Try it: Wherever "nearest" shows up in the records below, copy the whole line.

Saved data entries:

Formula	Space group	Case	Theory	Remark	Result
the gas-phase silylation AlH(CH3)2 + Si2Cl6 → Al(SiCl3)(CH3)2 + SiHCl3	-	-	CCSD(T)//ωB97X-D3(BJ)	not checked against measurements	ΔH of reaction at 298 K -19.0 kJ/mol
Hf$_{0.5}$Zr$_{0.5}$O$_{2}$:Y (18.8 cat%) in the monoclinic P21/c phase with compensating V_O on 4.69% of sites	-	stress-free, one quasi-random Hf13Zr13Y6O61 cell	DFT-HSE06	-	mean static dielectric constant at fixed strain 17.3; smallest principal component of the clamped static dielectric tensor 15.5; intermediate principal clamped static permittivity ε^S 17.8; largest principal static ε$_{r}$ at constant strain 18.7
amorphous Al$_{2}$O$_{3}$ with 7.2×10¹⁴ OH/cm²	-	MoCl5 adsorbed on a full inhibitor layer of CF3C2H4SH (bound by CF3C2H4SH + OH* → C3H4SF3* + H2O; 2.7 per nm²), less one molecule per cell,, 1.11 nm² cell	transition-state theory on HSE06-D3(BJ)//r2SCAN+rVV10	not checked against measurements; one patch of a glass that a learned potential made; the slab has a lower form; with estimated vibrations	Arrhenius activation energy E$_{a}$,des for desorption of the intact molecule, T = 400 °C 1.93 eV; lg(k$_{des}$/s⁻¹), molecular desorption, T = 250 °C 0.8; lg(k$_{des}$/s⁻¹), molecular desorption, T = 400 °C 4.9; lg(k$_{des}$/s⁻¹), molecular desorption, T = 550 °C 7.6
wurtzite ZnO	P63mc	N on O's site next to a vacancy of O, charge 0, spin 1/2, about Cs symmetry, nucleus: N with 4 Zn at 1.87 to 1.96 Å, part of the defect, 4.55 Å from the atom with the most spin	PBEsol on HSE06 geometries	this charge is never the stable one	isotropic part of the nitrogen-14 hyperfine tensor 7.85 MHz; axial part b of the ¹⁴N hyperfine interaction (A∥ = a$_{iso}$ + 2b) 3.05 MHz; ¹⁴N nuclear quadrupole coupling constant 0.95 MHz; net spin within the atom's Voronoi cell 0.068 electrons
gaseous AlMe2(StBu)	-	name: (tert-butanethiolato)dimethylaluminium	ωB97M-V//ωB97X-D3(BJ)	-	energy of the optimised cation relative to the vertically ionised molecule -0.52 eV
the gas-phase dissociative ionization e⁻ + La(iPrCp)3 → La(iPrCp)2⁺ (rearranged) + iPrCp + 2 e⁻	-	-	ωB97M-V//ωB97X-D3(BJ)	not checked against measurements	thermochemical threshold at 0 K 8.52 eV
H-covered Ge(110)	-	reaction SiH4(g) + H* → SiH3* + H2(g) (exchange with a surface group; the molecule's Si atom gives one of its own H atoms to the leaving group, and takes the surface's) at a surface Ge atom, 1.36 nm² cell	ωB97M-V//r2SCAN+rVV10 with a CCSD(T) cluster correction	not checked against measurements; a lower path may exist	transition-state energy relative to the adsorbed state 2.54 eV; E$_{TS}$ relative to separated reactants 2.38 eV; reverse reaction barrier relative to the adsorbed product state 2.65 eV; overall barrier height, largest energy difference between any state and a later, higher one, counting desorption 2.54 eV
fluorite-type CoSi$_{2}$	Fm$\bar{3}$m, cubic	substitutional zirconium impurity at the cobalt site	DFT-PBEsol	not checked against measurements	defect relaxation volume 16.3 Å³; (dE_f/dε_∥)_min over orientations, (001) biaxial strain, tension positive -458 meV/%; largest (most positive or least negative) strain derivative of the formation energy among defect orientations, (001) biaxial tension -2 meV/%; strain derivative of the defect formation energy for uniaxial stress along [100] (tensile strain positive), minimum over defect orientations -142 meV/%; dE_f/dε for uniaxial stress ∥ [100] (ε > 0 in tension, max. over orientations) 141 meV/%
--
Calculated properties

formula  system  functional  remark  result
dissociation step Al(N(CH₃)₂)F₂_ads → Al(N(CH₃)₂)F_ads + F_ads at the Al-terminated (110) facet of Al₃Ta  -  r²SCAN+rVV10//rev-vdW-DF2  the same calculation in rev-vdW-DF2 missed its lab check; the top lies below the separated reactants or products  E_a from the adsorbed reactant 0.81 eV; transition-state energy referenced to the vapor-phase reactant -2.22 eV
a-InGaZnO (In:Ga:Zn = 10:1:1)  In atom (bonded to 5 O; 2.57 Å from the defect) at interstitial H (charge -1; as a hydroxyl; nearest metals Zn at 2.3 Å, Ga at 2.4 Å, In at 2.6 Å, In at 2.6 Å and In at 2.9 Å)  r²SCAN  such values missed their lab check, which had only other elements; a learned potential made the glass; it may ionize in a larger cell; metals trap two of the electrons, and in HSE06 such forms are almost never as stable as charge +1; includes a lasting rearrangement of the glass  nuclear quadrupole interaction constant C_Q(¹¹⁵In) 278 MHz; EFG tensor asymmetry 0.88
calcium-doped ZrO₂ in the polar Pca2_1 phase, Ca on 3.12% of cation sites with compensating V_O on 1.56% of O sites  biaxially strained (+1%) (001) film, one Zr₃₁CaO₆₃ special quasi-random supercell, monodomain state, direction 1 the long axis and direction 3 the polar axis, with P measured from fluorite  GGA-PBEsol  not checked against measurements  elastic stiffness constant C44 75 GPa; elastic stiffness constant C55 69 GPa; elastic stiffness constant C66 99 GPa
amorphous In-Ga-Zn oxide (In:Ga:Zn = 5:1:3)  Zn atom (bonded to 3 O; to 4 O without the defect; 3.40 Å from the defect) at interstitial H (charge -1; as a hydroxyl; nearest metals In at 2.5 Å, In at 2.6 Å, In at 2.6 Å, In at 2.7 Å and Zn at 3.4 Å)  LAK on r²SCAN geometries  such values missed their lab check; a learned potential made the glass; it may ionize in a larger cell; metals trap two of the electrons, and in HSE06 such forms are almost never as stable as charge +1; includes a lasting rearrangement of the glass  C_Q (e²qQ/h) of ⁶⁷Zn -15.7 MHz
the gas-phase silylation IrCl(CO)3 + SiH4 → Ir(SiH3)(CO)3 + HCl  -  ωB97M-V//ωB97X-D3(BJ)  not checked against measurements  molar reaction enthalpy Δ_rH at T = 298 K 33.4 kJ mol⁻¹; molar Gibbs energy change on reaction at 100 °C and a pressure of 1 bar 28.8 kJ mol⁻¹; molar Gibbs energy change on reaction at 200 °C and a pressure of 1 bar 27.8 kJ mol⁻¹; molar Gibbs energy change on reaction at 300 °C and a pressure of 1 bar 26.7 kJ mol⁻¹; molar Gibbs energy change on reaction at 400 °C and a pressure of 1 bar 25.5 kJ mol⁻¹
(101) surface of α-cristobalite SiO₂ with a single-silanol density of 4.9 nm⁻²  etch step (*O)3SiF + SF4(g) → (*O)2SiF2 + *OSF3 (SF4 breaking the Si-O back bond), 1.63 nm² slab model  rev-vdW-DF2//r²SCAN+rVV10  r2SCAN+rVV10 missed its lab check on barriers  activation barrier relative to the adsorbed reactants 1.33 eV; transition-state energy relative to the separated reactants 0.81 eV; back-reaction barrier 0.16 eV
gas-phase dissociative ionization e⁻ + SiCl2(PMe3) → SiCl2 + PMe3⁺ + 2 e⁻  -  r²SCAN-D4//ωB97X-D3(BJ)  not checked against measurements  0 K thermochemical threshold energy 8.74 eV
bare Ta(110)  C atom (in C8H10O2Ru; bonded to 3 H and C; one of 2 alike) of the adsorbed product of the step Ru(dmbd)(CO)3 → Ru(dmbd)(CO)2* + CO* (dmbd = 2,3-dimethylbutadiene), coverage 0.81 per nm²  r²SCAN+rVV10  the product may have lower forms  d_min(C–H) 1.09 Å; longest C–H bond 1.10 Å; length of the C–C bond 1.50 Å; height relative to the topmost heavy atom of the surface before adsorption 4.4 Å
...
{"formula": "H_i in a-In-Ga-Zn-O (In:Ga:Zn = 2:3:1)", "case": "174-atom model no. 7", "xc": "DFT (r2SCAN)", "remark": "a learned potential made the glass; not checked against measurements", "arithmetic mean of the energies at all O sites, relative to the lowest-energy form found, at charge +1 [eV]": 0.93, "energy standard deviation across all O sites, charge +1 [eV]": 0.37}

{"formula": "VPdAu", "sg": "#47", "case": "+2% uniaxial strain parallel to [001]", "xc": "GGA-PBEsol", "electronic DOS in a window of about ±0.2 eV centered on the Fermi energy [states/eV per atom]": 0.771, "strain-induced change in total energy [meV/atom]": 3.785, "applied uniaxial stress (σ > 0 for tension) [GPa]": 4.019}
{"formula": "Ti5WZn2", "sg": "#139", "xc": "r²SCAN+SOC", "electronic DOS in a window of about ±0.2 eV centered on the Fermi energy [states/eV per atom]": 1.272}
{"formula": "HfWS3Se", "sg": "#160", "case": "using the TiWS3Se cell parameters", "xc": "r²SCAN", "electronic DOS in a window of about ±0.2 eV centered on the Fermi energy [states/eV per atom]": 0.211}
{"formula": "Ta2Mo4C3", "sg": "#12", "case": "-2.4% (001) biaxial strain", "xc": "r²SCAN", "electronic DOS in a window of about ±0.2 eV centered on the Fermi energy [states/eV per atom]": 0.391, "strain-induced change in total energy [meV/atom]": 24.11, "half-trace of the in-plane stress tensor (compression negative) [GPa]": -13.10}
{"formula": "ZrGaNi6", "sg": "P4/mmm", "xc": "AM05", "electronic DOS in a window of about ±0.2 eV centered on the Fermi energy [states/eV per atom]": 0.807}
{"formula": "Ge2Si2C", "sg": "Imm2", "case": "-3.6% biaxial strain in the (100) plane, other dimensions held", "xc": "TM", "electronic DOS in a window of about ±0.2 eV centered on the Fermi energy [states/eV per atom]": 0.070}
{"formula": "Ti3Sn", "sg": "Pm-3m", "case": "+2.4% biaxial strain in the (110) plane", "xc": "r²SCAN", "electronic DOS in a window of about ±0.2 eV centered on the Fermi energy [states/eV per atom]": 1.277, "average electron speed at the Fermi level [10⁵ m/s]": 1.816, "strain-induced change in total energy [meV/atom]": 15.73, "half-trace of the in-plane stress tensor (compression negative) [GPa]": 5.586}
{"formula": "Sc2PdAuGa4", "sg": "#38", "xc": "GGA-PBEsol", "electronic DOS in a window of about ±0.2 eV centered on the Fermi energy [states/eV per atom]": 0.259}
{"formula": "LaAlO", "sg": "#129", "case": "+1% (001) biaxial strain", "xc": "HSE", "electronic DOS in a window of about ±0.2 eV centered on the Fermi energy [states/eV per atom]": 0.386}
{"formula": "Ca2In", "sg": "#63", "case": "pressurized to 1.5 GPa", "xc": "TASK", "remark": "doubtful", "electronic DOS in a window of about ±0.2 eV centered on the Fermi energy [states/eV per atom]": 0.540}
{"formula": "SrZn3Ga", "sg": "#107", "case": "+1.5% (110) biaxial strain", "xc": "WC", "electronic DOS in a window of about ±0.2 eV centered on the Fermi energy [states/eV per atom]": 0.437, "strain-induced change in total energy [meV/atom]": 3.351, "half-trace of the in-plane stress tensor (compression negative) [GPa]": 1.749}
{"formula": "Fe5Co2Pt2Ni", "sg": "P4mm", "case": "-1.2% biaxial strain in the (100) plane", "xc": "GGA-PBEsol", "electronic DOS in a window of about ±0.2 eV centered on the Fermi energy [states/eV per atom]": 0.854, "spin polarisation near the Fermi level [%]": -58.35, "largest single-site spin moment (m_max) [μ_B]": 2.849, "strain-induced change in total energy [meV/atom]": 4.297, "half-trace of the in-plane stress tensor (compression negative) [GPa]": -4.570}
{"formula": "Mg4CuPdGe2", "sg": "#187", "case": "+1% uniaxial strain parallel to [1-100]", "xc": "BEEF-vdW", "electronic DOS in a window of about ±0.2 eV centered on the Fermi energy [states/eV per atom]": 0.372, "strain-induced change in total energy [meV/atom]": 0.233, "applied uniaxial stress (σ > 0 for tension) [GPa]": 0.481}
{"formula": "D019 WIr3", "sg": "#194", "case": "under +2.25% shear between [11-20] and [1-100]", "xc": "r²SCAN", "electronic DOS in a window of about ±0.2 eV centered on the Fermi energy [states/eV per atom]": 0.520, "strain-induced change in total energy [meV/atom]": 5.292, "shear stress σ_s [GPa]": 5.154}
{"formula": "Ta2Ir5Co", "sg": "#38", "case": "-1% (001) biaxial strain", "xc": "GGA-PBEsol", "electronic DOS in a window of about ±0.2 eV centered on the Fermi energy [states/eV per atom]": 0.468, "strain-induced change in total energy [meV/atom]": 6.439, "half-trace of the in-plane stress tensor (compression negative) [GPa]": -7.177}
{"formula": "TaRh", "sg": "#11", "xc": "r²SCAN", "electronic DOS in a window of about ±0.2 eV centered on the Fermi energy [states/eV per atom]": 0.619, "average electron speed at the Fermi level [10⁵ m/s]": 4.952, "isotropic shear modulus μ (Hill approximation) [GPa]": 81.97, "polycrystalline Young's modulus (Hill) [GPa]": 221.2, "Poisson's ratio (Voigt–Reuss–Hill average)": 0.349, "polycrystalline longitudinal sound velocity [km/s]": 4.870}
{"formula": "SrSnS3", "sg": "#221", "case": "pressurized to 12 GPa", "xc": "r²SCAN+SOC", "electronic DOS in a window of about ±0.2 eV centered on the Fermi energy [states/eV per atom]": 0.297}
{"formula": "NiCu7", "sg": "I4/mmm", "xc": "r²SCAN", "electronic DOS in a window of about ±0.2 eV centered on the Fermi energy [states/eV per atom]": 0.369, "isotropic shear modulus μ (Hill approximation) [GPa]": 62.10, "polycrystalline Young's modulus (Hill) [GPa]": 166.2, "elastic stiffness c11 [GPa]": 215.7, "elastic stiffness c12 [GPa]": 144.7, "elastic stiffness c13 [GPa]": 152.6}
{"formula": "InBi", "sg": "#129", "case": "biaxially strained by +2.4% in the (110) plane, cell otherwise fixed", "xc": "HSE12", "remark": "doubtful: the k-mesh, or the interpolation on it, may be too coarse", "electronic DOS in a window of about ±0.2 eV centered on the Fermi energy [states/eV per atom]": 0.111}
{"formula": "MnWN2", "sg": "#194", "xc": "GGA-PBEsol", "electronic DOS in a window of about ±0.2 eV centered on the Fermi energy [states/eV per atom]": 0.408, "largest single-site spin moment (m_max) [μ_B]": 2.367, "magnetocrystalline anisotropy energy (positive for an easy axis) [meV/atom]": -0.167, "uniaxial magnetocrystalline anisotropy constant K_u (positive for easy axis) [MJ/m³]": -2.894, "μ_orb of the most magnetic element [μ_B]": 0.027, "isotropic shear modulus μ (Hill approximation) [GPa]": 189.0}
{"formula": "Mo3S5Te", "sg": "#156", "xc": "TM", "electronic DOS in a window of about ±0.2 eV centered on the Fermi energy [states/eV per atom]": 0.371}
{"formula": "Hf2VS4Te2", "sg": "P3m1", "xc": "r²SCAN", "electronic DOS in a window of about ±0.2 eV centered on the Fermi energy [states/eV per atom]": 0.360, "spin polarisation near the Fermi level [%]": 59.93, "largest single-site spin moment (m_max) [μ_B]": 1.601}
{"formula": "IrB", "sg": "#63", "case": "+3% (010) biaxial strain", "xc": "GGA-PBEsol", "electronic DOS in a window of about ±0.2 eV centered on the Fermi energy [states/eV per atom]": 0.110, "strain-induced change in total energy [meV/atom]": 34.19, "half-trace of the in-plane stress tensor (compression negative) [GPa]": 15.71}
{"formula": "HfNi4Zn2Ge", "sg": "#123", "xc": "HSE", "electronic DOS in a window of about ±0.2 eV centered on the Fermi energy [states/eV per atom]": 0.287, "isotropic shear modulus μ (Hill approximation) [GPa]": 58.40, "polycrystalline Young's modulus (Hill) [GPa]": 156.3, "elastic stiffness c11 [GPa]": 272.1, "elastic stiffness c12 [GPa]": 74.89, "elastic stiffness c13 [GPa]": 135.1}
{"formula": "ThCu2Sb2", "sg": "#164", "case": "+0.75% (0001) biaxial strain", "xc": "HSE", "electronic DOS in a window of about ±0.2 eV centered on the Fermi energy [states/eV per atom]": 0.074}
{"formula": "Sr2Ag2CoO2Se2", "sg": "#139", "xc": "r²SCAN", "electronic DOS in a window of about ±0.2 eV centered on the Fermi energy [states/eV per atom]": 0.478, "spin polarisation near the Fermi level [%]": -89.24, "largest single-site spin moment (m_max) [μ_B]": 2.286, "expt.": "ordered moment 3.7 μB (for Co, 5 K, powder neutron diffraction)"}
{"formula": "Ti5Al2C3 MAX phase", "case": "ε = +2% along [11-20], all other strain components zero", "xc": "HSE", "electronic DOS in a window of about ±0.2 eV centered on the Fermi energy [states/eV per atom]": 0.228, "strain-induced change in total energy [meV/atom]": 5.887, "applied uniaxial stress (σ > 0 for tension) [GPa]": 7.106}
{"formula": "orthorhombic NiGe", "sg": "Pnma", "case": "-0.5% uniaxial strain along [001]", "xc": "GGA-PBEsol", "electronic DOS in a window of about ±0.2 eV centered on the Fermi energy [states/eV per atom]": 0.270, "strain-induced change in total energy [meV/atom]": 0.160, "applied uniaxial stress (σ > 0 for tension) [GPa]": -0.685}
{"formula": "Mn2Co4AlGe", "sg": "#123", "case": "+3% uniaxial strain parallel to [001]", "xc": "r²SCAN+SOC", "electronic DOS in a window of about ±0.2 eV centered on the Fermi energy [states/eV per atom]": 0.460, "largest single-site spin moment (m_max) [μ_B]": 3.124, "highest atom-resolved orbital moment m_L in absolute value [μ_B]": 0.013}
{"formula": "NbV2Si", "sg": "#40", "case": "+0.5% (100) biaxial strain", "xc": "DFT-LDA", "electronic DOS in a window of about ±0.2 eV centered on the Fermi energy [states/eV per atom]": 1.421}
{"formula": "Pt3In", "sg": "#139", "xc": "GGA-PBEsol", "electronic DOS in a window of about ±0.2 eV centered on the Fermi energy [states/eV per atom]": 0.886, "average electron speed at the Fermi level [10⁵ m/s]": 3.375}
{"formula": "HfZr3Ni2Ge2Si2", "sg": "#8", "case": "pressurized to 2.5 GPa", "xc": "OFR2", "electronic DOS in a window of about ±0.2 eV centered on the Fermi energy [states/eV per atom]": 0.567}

Task result:
a-InGaZnO (In:Ga:Zn = 10:1:1)  In atom (bonded to 5 O; 2.57 Å from the defect) at interstitial H (charge -1; as a hydroxyl; nearest metals Zn at 2.3 Å, Ga at 2.4 Å, In at 2.6 Å, In at 2.6 Å and In at 2.9 Å)  r²SCAN  such values missed their lab check, which had only other elements; a learned potential made the glass; it may ionize in a larger cell; metals trap two of the electrons, and in HSE06 such forms are almost never as stable as charge +1; includes a lasting rearrangement of the glass  nuclear quadrupole interaction constant C_Q(¹¹⁵In) 278 MHz; EFG tensor asymmetry 0.88
amorphous In-Ga-Zn oxide (In:Ga:Zn = 5:1:3)  Zn atom (bonded to 3 O; to 4 O without the defect; 3.40 Å from the defect) at interstitial H (charge -1; as a hydroxyl; nearest metals In at 2.5 Å, In at 2.6 Å, In at 2.6 Å, In at 2.7 Å and Zn at 3.4 Å)  LAK on r²SCAN geometries  such values missed their lab check; a learned potential made the glass; it may ionize in a larger cell; metals trap two of the electrons, and in HSE06 such forms are almost never as stable as charge +1; includes a lasting rearrangement of the glass  C_Q (e²qQ/h) of ⁶⁷Zn -15.7 MHz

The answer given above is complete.